German publishing house VNR AG has a simple mission: to make expert knowledge accessible to everyone. Founded in 1976, the company has published more than 300 volumes in law, investment, health, and workplace environments. It provides customers with expert information, services, online communities, and portals, as well as training and conferences. As the company grew, groups within VNR served end customers via their own platforms and processes; in late 2018, VNR sought to consolidate and streamline operations with a self-service marketplace platform for omnichannel marketing and fulfillment services. The goal of this marketplace, dubbed Platform X, was to help small and midsize business owners scale through recurring customer relationships and subscription revenues using premium marketing automation and qualified marketing reach.
Learn how VNR built a new self-service business intelligence (BI) reporting system for Platform X using Amazon QuickSight in less than 10 months, with a team of four people.
The key challenges
Microsoft Excel is one of the popular and most convenient tools to quickly transform and analyze data and exchange results for many companies, including VNR. Although it works well with smaller amounts of data, the tool poses a wide range of limitations with larger datasets and complex analyses. Relying on data analysts to create complex SQL analytic queries and stage transformed data for consumption in Excel is not only hard to automate but also hard to scale. This was also a common practice and challenge at VNR.
The increased volume of data following the launch of Platform X impacted the quality of insights because it required increased computational power for complex data aggregation jobs. The increased load on transactional systems to support analytic workloads caused performance bottlenecks in VNR production databases.
Furthermore, data wasn’t discoverable across all systems due to lack of consolidation and missing data catalogs. It became impossible to provide business users with a 360-degree customer view. Exchanging analyses using Excel and email via data files in network storage often led to error propagation. The difficulty of scaling the reporting system resulted in stale insights, and risked losing business users’ trust. The entire workflow was extremely cumbersome, erroneous, and operationally inefficient.
As VNR decided to offer their system to other publishers with Platform X, it was critical to have a scalable and reliable infrastructure backend and a seamless way to share trustworthy data analyses with a growing number of users backed by single source of truth. We had to address other limiting factors like the growing size of data or hardware constraints like compute or memory on an analyst’s local machine.

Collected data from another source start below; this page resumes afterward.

O 1.635 3.943 9.819
Ga 9.622 10.961 9.849
O 4.87 6.304 9.943
Ga 9.585 7.883 9.875
O 7.834 7.377 9.959
Zn 1.962 10.94 10.283
O 10.069 6.199 10.396
Zn 6.257 0.204 10.508
O 8.183 0.997 10.549
O 2.076 6.895 10.581
Ga 3.096 3.325 10.834
O 9.875 9.455 10.938
In 0.753 5.36 11.211
O 3.026 9.768 11.307
O 2.456 1.706 11.447
In 9.153 2.592 11.699
Zn 7.912 6.337 11.722
Ga 4.492 6.347 11.767
Ga 2.212 8.26 11.863
O 5.318 0.997 12.01
O 3.567 4.66 12.024
O 0.017 3.5 12.061
O 8.207 4.464 12.114
O 6.128 6.906 12.383
Zn 3.664 0.152 12.505
Ga 1.062 1.527 12.727
O 10.282 1.015 12.761
Ga 9.893 9.116 12.817
O 3.511 7.444 12.944
O 8.535 7.857 12.942
O 0.652 8.315 12.97
O 0.671 5.629 13.296
Ga 6.184 1.847 13.365
O 1.954 0.039 13.463
Ga 6.771 8.245 13.525
O 8.031 2.093 13.596
O 5.994 3.662 13.635
Zn 4.114 4.117 13.764
Al 7.825 4.097 13.808
O 6.581 10.038 13.757
Al 0.17 4.043 13.858
O 1.377 2.743 14.017
Al 0.721 7.06 14.264
O 9.73 10.021 14.415
Ga 9.451 0.93 14.557
O 9.53 4.007 14.574
O 7.507 5.61 14.776
Al 3.758 7.5 14.786
O 4.215 5.701 14.996
O 5.522 1.363 15.086
O 5.778 7.618 15.067
O 3.381 9.301 15.067
Al 2.012 10.47 15.103
O 2.113 6.82 15.262
O 10.354 7.283 15.322
Al 6.488 10.849 15.291
O 3.313 3.427 15.5
Al 5.888 5.79 15.606
Al 8.792 6.494 15.713
Al 1.514 2.495 15.796
O 0.835 4.287 15.814
Al 2.542 5.131 15.834
O 8.082 0.368 15.9
O 10.56 1.895 15.873
Al 9.971 8.999 15.92
O 2.333 0.933 16.036
O 0.703 9.658 16.034
Al 4.826 2.698 16.147
O 8.287 8.219 16.067
Al 9.857 3.57 16.364
O 5.86 4.126 16.461
O 5.759 9.823 16.503
Al 6.607 8.224 16.702
Al 4.089 9.368 16.703
O 9.048 5.191 16.928
O 8.162 2.881 16.955
O 4.112 7.657 17.009
O 6.73 6.38 17.165
Al 7.371 4.428 17.36
Al 8.056 1.218 17.456
O 2.628 5.301 17.583
O 4.393 1.964 17.656
O 1.628 2.575 17.75
O 2.971 10.194 17.676
Al 1.201 9.631 17.764
Al 2.766 1.032 17.9
Al 2.937 6.97 18.123
O 10.265 9.13 18.122
O 10.409 3.485 18.194
O 1.478 7.96 18.237
O 6.622 0.664 18.335
Al 1.302 4.328 18.379
O 6.917 8.565 18.43
O 9.426 0.808 18.504
Al 0 1.807 18.518
O 0.986 0.223 18.58
O 0.233 5.723 18.696
Al 7.337 6.86 18.89
Al 10.83 7.456 18.949
Al 9.545 5.064 18.955
O 9.079 6.876 19.042
O 7.578 4.792 19.092
Al 5.209 1.62 19.219
Al 6.462 10.108 19.317
Al 9.493 10.226 19.363
O 3.479 0.98 19.671
O 3.574 6.772 19.743
O 4.856 9.379 19.724
O 2.049 4.217 20.085
O 6.089 6.499 20.111
O 0.56 1.928 20.232
O 5.984 2.991 20.203
O 7.983 9.991 20.264
Al 1.048 0.171 20.465
O 5.797 0.52 20.626
Al 6.253 4.773 20.575
Al 4.97 7.827 20.622
O 2.201 9.773 20.629
O 9.783 4.758 20.709
O 0.203 7.579 20.686
Al 3.872 10.532 20.664
Al 3.009 5.532 20.846
O 10.486 10.364 20.779
Al 1.384 3.045 21.258
Al 6.64 1.858 21.499
Al 0.047 5.898 21.511
Al 1.767 8.175 21.539
O 4.464 4.765 21.577
O 1.804 6.274 21.889
O 3.654 8.077 21.872
O 6.213 8.499 21.864
Al 7.611 9.53 21.945
O 8.292 2.413 22.04
Al 8.918 4.283 22.209
O 7.208 4.977 22.163
O 1.053 0.458 22.26
O 2.769 2.486 22.304
O 0.451 3.993 22.382
O 3.986 10.931 22.497
Al 10.663 10.22 22.584
Al 4.208 3.428 22.715
O 7.175 0.122 22.85
O 9.825 6.082 22.805
O 9.13 9.081 22.768
O 5.666 2.423 22.891
Al 2.534 0.833 23.02
O 0.86 8.894 23.024
Al 4.385 8.131 23.428
Al 8.502 1.368 23.496
Al 5.459 10.916 23.532
Al 6.676 5.871 23.621
Al 9.323 7.519 23.628
O 10.011 0.496 23.908
O 9.313 3.83 23.999
Al 0.093 4.023 24.063
O 5.25 6.751 24.12
O 7.702 7.163 24.277
O 5.442 9.319 24.265
O 4.164 3.582 24.485
O 2.95 8.164 24.503
O 2.113 0.56 24.673
Al 5.785 2.573 24.785
Al 1.141 8.505 24.758
O 7.553 1.868 24.914
O 5.168 0.886 24.975
O 6.721 4.626 24.96
O 1 5.226 24.974
O 10.396 7.771 25.019
O 0.58 2.648 25.075
Al 0.421 0.791 25.246
Al 6.477 8.207 25.196

A periodic cell (Al52Ga30In10O157Zn20), relaxed in r2SCAN:
269
Lattice="11 0 0 0 11 0 0 0 25.3497" pbc="T T T"
Ga 8.36 3.909 0.237
O 7.866 9.363 0.226
O 0.307 9.885 0.325
In 2.497 3.844 0.398
Zn 7.534 0.301 0.72
Zn 3.616 0.601 0.716
O 5.562 7.178 0.74
Ga 5.521 5.157 0.927
Ga 9.582 9.084 0.953
O 3.669 5.405 1.121
Ga 3.429 7.288 1.056
O 5.776 3.151 1.188
O 8.895 5.474 1.178
O 1.504 7.703 1.234
In 10.929 6.173 1.27
O 8.985 2.837 1.617
O 2.982 2.247 1.674
Zn 10.931 2.876 1.729
O 0.35 0.994 1.768
O 3.368 10.002 1.835
Zn 1.476 9.655 1.941
O 8.977 10.554 2.14
O 6.248 0.345 2.2
O 0.738 4.492 2.378
O 9.821 7.79 2.365
Ga 6.053 2.099 2.627
O 6.022 5.503 2.731
Zn 8.169 6.433 2.781
O 7.083 8.028 2.957
Ga 5.397 7.313 3.063
Ga 10.284 0.382 3.166
Zn 8.682 3.742 3.259
Ga 2.813 2.114 3.469
In 7.293 9.985 3.472
O 0.372 9.834 3.597
Ga 3.919 10.152 3.564
Zn 2.983 7.198 3.849
O 7.299 2.481 3.925
O 4.657 2.56 3.86
Zn 4.821 4.623 3.91
O 1.049 6.807 3.858
Ga 10.722 8.065 3.972
Ga 1.304 4.916 4.1
O 2.794 0.464 4.2
O 10.032 1.865 4.283
O 8.691 5.293 4.309
O 5.459 9.915 4.477
O 1.762 3.042 4.594
O 3.152 5.295 4.632
O 3.017 8.923 4.832
O 8.659 10.698 4.922
O 5.207 7.264 5.056
Zn 1.598 10.266 5.118
Ga 8.322 1.552 5.196
Ga 5.476 2.487 5.572
O 5.892 4.287 5.619
O 10.038 8.019 5.646
Zn 10.701 2.971 5.841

A scalable, dedicated BI system was imperative for the success of VNR’s growth strategy with Platform X. With the commitment to use the AWS Cloud, we decided to evaluate QuickSight as the BI front end service for our analytics system backed by a centralized customer data platform. The proposed solution was expected to deliver insights from our data via rich, interactive dashboards with a scalable, serverless, pay-as-you-go service. It would scale to thousands of users without any need for additional infrastructure capacity planning or management overhead.
Our journey to success with QuickSight
We compared different cloud-based BI tools including Qlik, Tableau, and Power-BI with QuickSight. QuickSight is a serverless cloud BI service that integrates seamlessly with other AWS services. QuickSight connected easily with our infrastructure on AWS, and didn’t require maintaining and securing any additional servers.

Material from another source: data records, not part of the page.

Y -5.671 -5.437 1.675
Y -1.858 -5.43 1.776
O -1.9 -9.873 2.248
O -5.654 -9.837 2.167
O -7.558 -6.666 2.182
O 1.941 -9.821 2.257
O 3.786 -6.661 2.314
O 0.037 -6.554 2.324
O -1.898 -3.243 2.267
O -3.681 -6.531 2.396
O -5.76 -5.538 3.839
O -3.793 -8.818 3.983
O 0.049 -8.768 3.991
O -1.89 -5.398 4.066
Y -0.008 -6.523 4.548
Y -3.775 -6.626 4.565
Y -5.745 -3.425 4.556
F -1.883 -7.698 5.468
F -4.432 -4.904 5.8

A periodic cell (AsF22O22Y22, charge +5), relaxed in r2SCAN:
67
Lattice="7.5924 -6.5752 0 -7.5924 -2.1917 6.2998 -1.8981 -7.6711 -6.2998" pbc="T T T"
F 0.032 -8.774 -5.649
Y 1.932 -9.942 -4.772
Y 3.809 -13.13 -4.581
Y -1.88 -9.874 -4.606
O 1.936 -14.204 -3.98
O 3.737 -10.925 -3.977
O -1.807 -7.616 -4.018
O 0.115 -10.895 -3.933
As 2.041 -7.734 -2.547
O -1.918 -9.908 -2.372
O 5.725 -9.802 -2.391
O -5.663 -9.813 -2.268
O 1.974 -9.401 -2.282
O 0.558 -6.93 -2.266
O -3.803 -6.561 -2.305
O -0.039 -13.126 -2.25
O 3.438 -6.85 -2.205
Y -2.095 -7.808 -1.888
Y 0.062 -4.086 -1.895
Y -3.804 -10.965 -1.745
Y -0.083 -10.941 -1.655
Y 3.887 -10.936 -1.733
Y -5.694 -7.64 -1.728
Y 5.681 -7.723 -1.635
F -1.457 -5.661 -1.264
F 1.889 -11.814 -0.858
F -5.69 -12.099 -0.726
F -1.878 -12.018 -0.695
F -3.761 -8.789 -0.733
F -7.592 -8.729 -0.713
F 0.004 -2.213 -0.671
F 1.792 -5.233 -0.572
F 4.056 -8.975 -0.538
F -0.255 -8.806 -0.481
Y 0.187 -6.676 -0.056
F -1.975 -7.34 0.499
F -1.978 -14.247 0.614
F -3.773 -10.969 0.64
F -5.629 -7.59 0.598
F 1.977 -7.638 0.635
F -3.653 -4.754 0.564
F 5.791 -7.595 0.74
F -0.166 -4.51 0.655
F 3.835 -4.399 0.684
F 0.015 -11.033 0.775
Y -7.651 -8.718 1.509
Y -3.654 -8.692 1.504
Y -1.947 -12.042 1.681
Y 3.844 -8.704 1.72
Y -5.616 -5.507 1.662
Y 0.075 -9.017 1.925
Y -1.999 -5.427 1.921
Y 2.077 -5.373 1.911
O -5.61 -9.832 2.043
O 0.032 -6.669 2.159
O 2.024 -9.901 2.251
O -1.961 -9.777 2.327
O -7.588 -6.663 2.265
O -1.915 -3.277 2.288
O -3.783 -6.724 2.422
O -5.632 -5.411 3.915
O 0.033 -8.832 4.074
O -1.901 -5.501 4.065
Y -3.851 -6.571 4.612
Y -0.018 -6.609 4.562
Y -5.59 -3.254 4.567
F -2.046 -7.755 5.471

A periodic cell (AsF22O22Y22, charge -2, atomic moments summing to 0.6 μB), relaxed in r2SCAN:
67
Lattice="7.5924 -6.5752 0 -7.5924 -2.1917 6.2998 -1.8981 -7.6711 -6.2998" pbc="T T T"
F 0.035 -9.356 -5.723
Y 3.402 -12.88 -4.683
As -1.897 -7.504 -4.584
Y 1.811 -9.831 -4.473
O 1.896 -7.667 -3.993
O -0.052 -11.151 -3.85
O 3.618 -10.885 -3.792
O -1.914 -9.781 -2.383
O -5.624 -9.873 -2.331
O 3.724 -6.693 -2.307
O -3.83 -6.622 -2.256
O -0.058 -6.582 -2.286
O -0.049 -13.302 -2.219
O 5.648 -9.972 -2.235
O 1.76 -9.84 -2.231
Y -3.782 -11.002 -1.698
Y -0.024 -11.029 -1.653
Y 3.754 -10.982 -1.654
Y -5.706 -7.72 -1.727
Y 1.833 -7.705 -1.689
Y -0.008 -4.391 -1.66
Y -1.944 -7.692 -1.65
Y 5.683 -7.677 -1.626
F -5.547 -12.026 -0.71
F 1.875 -12.049 -0.694
F 3.638 -8.842 -0.679
F -0.02 -2.314 -0.715
F -1.897 -11.594 -0.599
F -3.779 -8.85 -0.647
F -0.089 -8.782 -0.615
F 1.86 -5.607 -0.634
F -1.939 -5.546 -0.6
F -7.206 -9.101 -0.471
F -0.749 -13.631 0.282
F -3.155 -13.443 0.308
F -1.979 -1.633 0.593
F 1.839 -7.777 0.748
F -1.932 -7.745 0.717
F -5.473 -7.54 0.674
F -0.014 -4.554 0.72
F 3.51 -4.248 0.665
F -3.847 -10.952 0.841
F 0.115 -10.958 0.779
F -3.801 -4.437 0.753
Y -1.931 -12.142 1.749
Y -7.239 -8.439 1.749
Y -0.011 -2.495 1.737
Y -3.728 -8.854 1.798
Y 0.029 -8.864 1.847
Y 3.821 -8.825 1.767
Y -1.909 -5.608 1.825
Y 1.784 -5.626 1.854
Y -5.61 -5.446 1.862
O -1.856 -9.929 2.348
O 3.716 -6.614 2.263
O 1.952 -9.901 2.381
O -3.755 -6.652 2.384
O -0.064 -6.709 2.372
O -1.906 -3.463 2.375
O -7.486 -6.417 2.49
O -1.845 -5.539 4.043
O 0.089 -8.851 4.116
O -5.6 -5.54 4.117
Y -3.692 -6.706 4.658
Y -5.613 -3.374 4.654
Y -0.137 -6.718 4.825
O -2.037 -7.899 5.68

A periodic cell (AsF22O22Y22, charge +4, atomic moments summing to 0.8 μB), relaxed in r2SCAN:
67
Lattice="7.5924 -6.5752 0 -7.5924 -2.1917 6.2998 -1.8981 -7.6711 -6.2998" pbc="T T T"
F 0.031 -8.783 -5.662
Y 1.929 -9.901 -4.725
Y 3.799 -13.132 -4.603
Y -1.87 -9.873 -4.615
O -1.863 -7.637 -4.067
O 1.952 -14.217 -3.975
O 3.751 -10.937 -4.014
O 0.114 -10.89 -3.926
O -1.91 -9.876 -2.363
O 5.712 -9.851 -2.385
O 2.025 -9.494 -2.357
As 2.025 -7.716 -2.356
O -5.659 -9.839 -2.274
O 3.567 -6.819 -2.332
O 0.159 -6.667 -2.344
O -3.779 -6.541 -2.304
O -0.028 -13.131 -2.24
Y -2.042 -7.754 -1.908
Y 0.035 -4.188 -1.937
Y -3.79 -10.969 -1.771
Y -0.052 -10.93 -1.677
Y 3.85 -10.919 -1.744
Y -5.68 -7.657 -1.729
Y 5.677 -7.735 -1.66
F 1.893 -11.864 -0.826
F -1.615 -5.541 -0.823
F -5.68 -12.11 -0.734
F -1.892 -11.999 -0.709
F -7.583 -8.751 -0.71
F -3.751 -8.761 -0.728
F -0.007 -2.263 -0.697
F 4.018 -8.925 -0.566
F -0.105 -8.82 -0.571
F 1.878 -5.324 -0.631
Y 0.272 -6.712 -0.12
F -1.975 -14.243 0.588
F -3.819 -10.934 0.642
F -5.639 -7.619 0.606
F -1.851 -7.559 0.571
F -3.72 -4.595 0.631
F 0.006 -10.997 0.731
F 1.987 -7.657 0.744
F 5.771 -7.622 0.709
F 0.05 -4.494 0.731
F 3.818 -4.38 0.678
Y -7.661 -8.721 1.56
Y -3.699 -8.728 1.565
Y -1.952 -12.048 1.666
Y 3.841 -8.738 1.724
Y -5.633 -5.5 1.656
Y -1.974 -5.436 1.834
Y 0.041 -9 1.917
Y 2.08 -5.359 1.922
O 0.042 -6.658 2.145
O -5.699 -9.802 2.187
O -7.607 -6.604 2.202
O 1.987 -9.906 2.275
O -1.947 -9.832 2.313
O -3.764 -6.682 2.345
O -1.883 -3.288 2.26
O -5.651 -5.459 3.918
O -1.884 -5.501 4.009
O 0.022 -8.828 4.07
Y -0.013 -6.609 4.545
Y -3.817 -6.583 4.561
Y -5.612 -3.282 4.559
F -2.026 -7.744 5.484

The license model of the other products would lead to a few thousand euros per month. Because we only needed about 20 report authors, and up to 400 readers to start with, QuickSight was a clear winner in our cost analysis: there are no up-front costs for licenses, and it has pay-as-you-go, per-user pricing for authors, and per-user or per-session pricing flexibility for readers.
One of the hidden champion attributes of QuickSight is the Super-fast, Parallel, In-memory Calculation Engine (SPICE). It’s incredibly fast and able to swiftly switch between different data aggregation layers and work on hundreds of millions of rows in one report with very low latency. This was a game-changer for us when we tested pivoting reports.
After learning about QuickSight features during the preliminary evaluation phase, we redefined the overall objective of the proposed solution to empower the product management and marketing teams with a self-service, modern BI system. The new end-to-end solution would use extract, transform, and load (ETL) processes to move the computation of data from our transactional fulfillment systems to a new analytics data pipeline with multiple storage layers making data available to the reporting system. The final building of reports would be done by analysts and business users with non-technical backgrounds.
With more than 250 readers using the VNR AG reporting system on a daily basis and 15 authors creating the reports, we embarked on our QuickSight journey by training a small team of 9–10 individuals. Previously, they found it very challenging to author and deliver reports and analyses on a frequent basis, especially with respect to the quality of the analyses. For simple reports, the team didn’t require extensive training and overcame their challenges very quickly with QuickSight.
Federated user access
We integrated our existing Microsoft Active Directory (AD) with QuickSight Enterprise version, enabling role-based access permissions and federated single sign-on (SSO) authentication to dashboards on the QuickSight console or embedded in our applications. User accounts and permissions are managed by our BI Administration team using AD group memberships. A QuickSight user can be an admin, author, or reader. Every author is the owner of their own reports and can decide who to share the reports with. This helped us publish reports selectively (such as only for management, developers, or certain marketing departments).
From raw data to rich dashboards: Our ETL workflow
Before we can visualize data in QuickSight in a meaningful way, we run an ETL pipeline to preprocess the data, which is a combination of a few AWS services.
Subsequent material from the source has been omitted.